Copy each line of the entries below that contains the string "Imma".

ENTRIES SHOWN section start

Computed values

Ba2SiSe5 (Cm)
functional: MS-B86bl
electron band mass: 1.47 m₀

calcium metatantalate (CaTa2O6) (C2/m)
functional: r2SCAN+D3(BJ)-ATM
electron band mass: 1.21 m₀

MgHgS2 (R3m)
functional: LMBJ
electron band mass: 0.23 m₀

K2CdFCl3 (Immm)
functional: HSE06 hybrid DFT
electron band mass: 0.46 m₀

LaH2I (R-3m)
functional: rVV10
electron band mass: 2.07 m₀

Pb2CdSnTe4 (R3m)
functional: optB88-vdW
electron band mass: 0.17 m₀

MgPbP2O8 (C2/m)
functional: WC
remark: doubtful
electron band mass: 0.85 m₀

Na2HgSiS4 (I-42m)
functional: DFT (PBEsol)
electron band mass: 0.24 m₀

Zn3S2Te (R3m)
functional: r2SCAN meta-GGA
electron band mass: 0.17 m₀

Pb7Se2Te5 (C2/m)
functional: rVV10
remark: doubtful
electron band mass: 0.12 m₀

MgBe2Zn2Te5 (R3m)
functional: DFT (PBEsol)
remark: doubtful
electron band mass: 0.14 m₀

Be3Hg2Se3Te2 (Cm)
functional: mTASK
electron band mass: 0.24 m₀

Rb2LiBi (Cmcm)
functional: r2SCAN+SOC
electron band mass: 0.12 m₀

KrH2 (P42/mnm)
functional: rVV10
electron band mass: 0.70 m₀

Rb2CdFCl3 (Immm)
functional: HSE06 hybrid DFT
electron band mass: 0.46 m₀

Cs2V2Br5Cl (Amm2)
functional: r2SCAN meta-GGA
remark: not the ground state; doubtful
electron band mass: 2.00 m₀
Computed values

xenotime HoO₄P
functional: B3LYP
highest phonon at Γ with LO-TO splitting: 1180 cm⁻¹

rock-salt PbTe (space group Fm-3m)
functional: r2SCAN+D3
highest phonon at Γ with LO-TO splitting: 118 cm⁻¹
LO phonon at Γ: 118 cm⁻¹
lab value: zone-centre LO phonon = 112 cm⁻¹

KV4O10 (space group Cmcm)
functional: vdW-DF3-opt2
remark: the same as without the splitting, since it is a metal in vdW-DF3-opt2
highest phonon at Γ with LO-TO splitting: 1046 cm⁻¹

NaCl-type InTe
functional: vdW-DF3-opt2
remark: the same as without the splitting, since it is a metal in vdW-DF3-opt2
highest phonon at Γ with LO-TO splitting: 86.3 cm⁻¹

wurtzite GaN
functional: r2SCAN+D4
highest phonon at Γ with LO-TO splitting: 747 cm⁻¹
lab value: zone-centre LO phonon = 91 meV (wurtzite, 298 K)

rocksalt SYb
functional: MS2
remark: the same as without the splitting, since it is a metal in MS2
highest phonon at Γ with LO-TO splitting: 242 cm⁻¹
lab value: zone-centre LO phonon = 276 cm⁻¹ (77 K, IR)

magnetite (Fe3O4) (space group Fd-3m)
functional: RPBE
remark: the same as without the splitting, since it is a metal in RPBE
highest phonon at Γ with LO-TO splitting: 581 cm⁻¹

Nd2Zr2O7 (space group Fd-3m)
functional: PBEsol
highest phonon at Γ with LO-TO splitting: 742 cm⁻¹

Cr₂O₄Zn (space group Fd-3m, cubic)
functional: r2SCAN+D4
remark: with HSE06's ε∞
highest phonon at Γ with LO-TO splitting: 720 cm⁻¹

SSiZr (space group P4/nmm, tetragonal)
functional: B3LYP
remark: the same as without the splitting, since it is a metal in B3LYP
highest phonon at Γ with LO-TO splitting: 336 cm⁻¹

B1 MgS
functional: r2SCAN+D3
highest phonon at Γ with LO-TO splitting: 415 cm⁻¹
LO phonon at Γ: 415 cm⁻¹
lab value: zone-centre LO phonon = 430 cm⁻¹ (NaCl type)

alpha-ClCs
functional: revPBE+D3
highest phonon at Γ with LO-TO splitting: 148 cm⁻¹
LO phonon at Γ: 148 cm⁻¹
lab value: zone-centre LO phonon = 168 cm⁻¹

Computed values

## fluorite-type nickel disilicide(111) surface, 9.4 Å thick
DFT (PBE) results
surface energy: 0.99 J m⁻²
Cl2 adsorbed on α-cristobalite SiO2(101) with 4.9 Si-CH3 per nm², molecularly adsorbed at 0.61 per nm² by r²SCAN+rVV10 (remark: at best metastable, as a reacted form is lower in r2SCAN+rVV10) => min. nonbonded d(Cl···O), Cl in adsorbate, O in surface 2.69 Å, largest Cl-Cl bond length change, adsorbed minus free molecule 0.016 Å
Computed values

Compound; Space group; Case; Theory; Remark; Result
La3TiAlS7; P63; -; r2SCAN meta-GGA; -; "density of states within about 0.4 eV of the Fermi level 0.221 states/eV per atom; spin polarisation near the Fermi level 96.29 %; largest spin moment on one atom 1.312 μB"
MoPdRh7; Imm2; -; optB88-vdW; -; density of states within about 0.4 eV of the Fermi level 1.033 states/eV per atom
Ir2 Ni8 Zn1; C2/m; iridium-site platinum (Pt_Ir), sublattice concentration 1/6; r2SCAN+rVV10; -; density of states within about 0.4 eV of the Fermi level 1.470 states/eV per atom
A15 Cr3Ge; -; germanium-site gallium (Ga_Ge), dopant: Ga, 12.5%; DFT-LDA; -; density of states within about 0.4 eV of the Fermi level 0.721 states/eV per atom
Mo8 Ta3; C2/m; -; HSE06 hybrid DFT; -; density of states within about 0.4 eV of the Fermi level 0.390 states/eV per atom
Al5 W1; P6322; aluminum-site platinum (Pt_Al) (site 3 of 3), sublattice concentration 1/30; HSE06 hybrid DFT; -; density of states within about 0.4 eV of the Fermi level 0.159 states/eV per atom
Y3Cu; P4/mmm; -; GGA-PBEsol; -; density of states within about 0.4 eV of the Fermi level 1.297 states/eV per atom
B1 Ge3 Ta5; P63/mcm; neutral vacancy on the tantalum sublattice (V_Ta) (8-fold site), 36 atoms per supercell; GGA-PBEsol; -; density of states within about 0.4 eV of the Fermi level 0.404 states/eV per atom
C2 Ge2 Si3 Sn1; Fmm2; -; GFN1-xTB (tight binding); doubtful: it relaxed to a cell whose proportions differ from the given one's by over 8%; density of states within about 0.4 eV of the Fermi level 0.160 states/eV per atom
V7SiAl4C4; P-3m1; middle pair; GGA-PBEsol; -; "density of states within about 0.4 eV of the Fermi level 0.579 states/eV per atom; interaction energy of the pair (negative for attraction) 0.541 eV"
IrWO5; Amm2; neutral Ir vacancy, 28-atom cell; r2SCAN meta-GGA; -; density of states within about 0.4 eV of the Fermi level 0.255 states/eV per atom
Ba6IrPtAu2; R3; -; SG4; -; density of states within about 0.4 eV of the Fermi level 0.654 states/eV per atom
As1 Ca1 Pt1; P-6m2; calcium-site strontium (Sr_Ca), dopant: Sr, 12.5%; HSE06 hybrid DFT; doubtful; density of states within about 0.4 eV of the Fermi level 0.261 states/eV per atom
As1 Au1 Pd5; P4/mmm; -; vdW-DF-cx; -; density of states within about 0.4 eV of the Fermi level 0.537 states/eV per atom
Ni1 Si2; Fm-3m; neutral vacancy on the nickel sublattice (V_Ni), 24 atoms per supercell; DFT-LDA; -; density of states within about 0.4 eV of the Fermi level 0.287 states/eV per atom
Ca1 Rh1 Zn1; Pnma; -; DFT-LDA; -; density of states within about 0.4 eV of the Fermi level 0.435 states/eV per atom
Ag12 In1 Sn3; P4/mmm; neutral tin interstitial (Sn_i), 32 atoms per supercell; GGA-PBEsol; -; density of states within about 0.4 eV of the Fermi level 0.312 states/eV per atom
Mg4IrRhSn2; P-6m2; Co substituting for Rh, 1 in 4; BLYP; -; density of states within about 0.4 eV of the Fermi level 0.419 states/eV per atom
Hf6FeTe2; P31m; P substituting for Te, 1 in 6; HSE06 hybrid DFT; -; density of states within about 0.4 eV of the Fermi level 0.385 states/eV per atom
Hf4 S1 Se6 Te1; P3m1; neutral vacancy on the selenium sublattice (V_Se) (site 1 of 6), 36 atoms per supercell; MS-PBEl; -; density of states within about 0.4 eV of the Fermi level 0.301 states/eV per atom
ordered Ba0.5Sr0.125Ca0.375; P4/mmm; -; r2SCAN meta-GGA; -; density of states within about 0.4 eV of the Fermi level 1.527 states/eV per atom
Pd1 Si2 Zr2; P4/mbm; neutral silicon interstitial (Si_i), 40 atoms per supercell; DFT-LDA; -; density of states within about 0.4 eV of the Fermi level 0.384 states/eV per atom
Al1 Mn3 Sc2; R-3m; -; optB86b-vdW; -; density of states within about 0.4 eV of the Fermi level 0.985 states/eV per atom
Hf1 Sc1 Te4; P2/m; hafnium-site niobium (Nb_Hf), sublattice concentration 1/4; optB88-vdW; -; density of states within about 0.4 eV of the Fermi level 0.369 states/eV per atom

- PtAg3 (P63/mmc, hexagonal): PET-OMAD-S (machine-learned potential) min. optical phonon freq. at Γ (imag. as negative) 72.91 cm-1
- YMg5 (P6/mmm, hexagonal): MACE-MPA-0 (machine-learned potential) E_f 0.02 eV per atom
- titanium orthosilicate (I-4, tetragonal), -1.5% isotropic strain within the (001) plane: MS-B86bl mean atomic volume 20.4 Å^3/atom
- A15 Mo3Pt (Pm-3n, cubic): DFT (r2SCAN) bulk elastic modulus 285 GPa
- Hf3SnO8 (I-42m, tetragonal), +3.6% isotropic strain within the (001) plane: DFT (r2SCAN) mean atomic volume 11.8 Å^3/atom
- rhombohedral Sb2Te3 (R-3m): vdW-DF2 (remark: without LO-TO splitting) ω_max(Γ) 147 cm-1; vs lab value: highest zone-centre phonon = 165 cm⁻¹ (rhombohedral, Raman spectroscopy)
- Cd3Zn4O7 (R3m, rhombohedral): hybrid DFT (HSE06) computed Eg (direct) 1.313 eV, hole effective mass (harmonic mean over directions) 0.886 m_e
- Ba5MgS6 (C2/m): hybrid DFT (HSE06) computed VBM–CBM gap 3.15 eV
- YScAg2S4 (Cmm2): DFT-PBEsol E_f -1.32 eV per atom
- GaPO4 (I-4): HSEsol computed Eg (direct) 6.958 eV; vs lab value: GaPO4 (P3121): band gap = 7.1 eV
- LaCo2Ga2B (P4/mmm, tetragonal): AM05 computed VBM–CBM gap 0.00 eV
- Hf3ZrCN3 (Pm-3m), +1.6% biaxial strain in the (110) plane, other dimensions held: DFT (r2SCAN) N(E) within ~0.2 eV of EF 0.278 states/eV per atom, E_strain 12.11 meV per atom, average in-plane stress (tensile positive) 9.757 GPa
- AgSn4 (I4/mmm): HISS mean atomic volume 24.9 Å^3/atom
- Ti3Cu (Pm-3n): EAM (force field) (remark: without LO-TO splitting) ω_max(Γ) 439 cm-1
- TaPt (Pmma, orthorhombic), -2% [001] uniaxial strain: MACE-MPA-0 (machine-learned potential) mean atomic volume 16.3 Å^3/atom
- TaAgAl (Imma, orthorhombic): EAM (force field) min. optical phonon freq. at Γ (imag. as negative) -68.27 cm-1
- Sc2Nb2SnGe (Imma, orthorhombic): rev-vdW-DF2 (remark: doubtful: it includes the strain energy of another functional's geometry) alloy formation enthalpy from the P4/nmm parent compounds ScNbGe and ScNbSn 23.69 meV per atom
- VPtGe (P21/m), +1.5% biaxial strain in the (100) plane: DFT-PBEsol computed VBM–CBM gap 0.00 eV
- Ruddlesden-Popper Sr3Fe2O6 (I4/mmm): PET-OMat-S (machine-learned potential) (remark: not the ground state; without LO-TO splitting) ω_max(Γ) 626 cm-1
- PbWF6 (Fm-3m, cubic): PET-MAD-S 1.6 (machine-learned potential) shear modulus (VRH average) 13.14 GPa, isotropic Young's modulus in the Voigt–Reuss–Hill (VRH) scheme 36.28 GPa, elastic tensor component C11 115.0 GPa, elastic tensor component C12 18.70 GPa, elastic tensor component C44 3.19 GPa, Poisson's ratio (Hill) 0.381
- Ir2CuAl (P4mm, tetragonal): PET-MAD-S 1.6 (machine-learned potential) E_f -0.23 eV per atom
- ScCo2Cd (C2/m, monoclinic): r2SCAN+rVV10 magnetic moment per atom 0.42 μ_B/atom
- Si2SnGe (Cc), -1% uniaxial strain along [001]: LAK mean atomic volume 24.7 Å^3/atom
- SiCO4 (P1, triclinic): N12 (remark: doubtful: it includes the strain energy of another functional's geometry) alloy formation enthalpy from the P1 parent compounds SiO2 and CO2 32.98 meV per atom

ENTRIES SHOWN section end

**REPLY**.
- TaAgAl (Imma, orthorhombic): EAM (force field) min. optical phonon freq. at Γ (imag. as negative) -68.27 cm-1
- Sc2Nb2SnGe (Imma, orthorhombic): rev-vdW-DF2 (remark: doubtful: it includes the strain energy of another functional's geometry) alloy formation enthalpy from the P4/nmm parent compounds ScNbGe and ScNbSn 23.69 meV per atom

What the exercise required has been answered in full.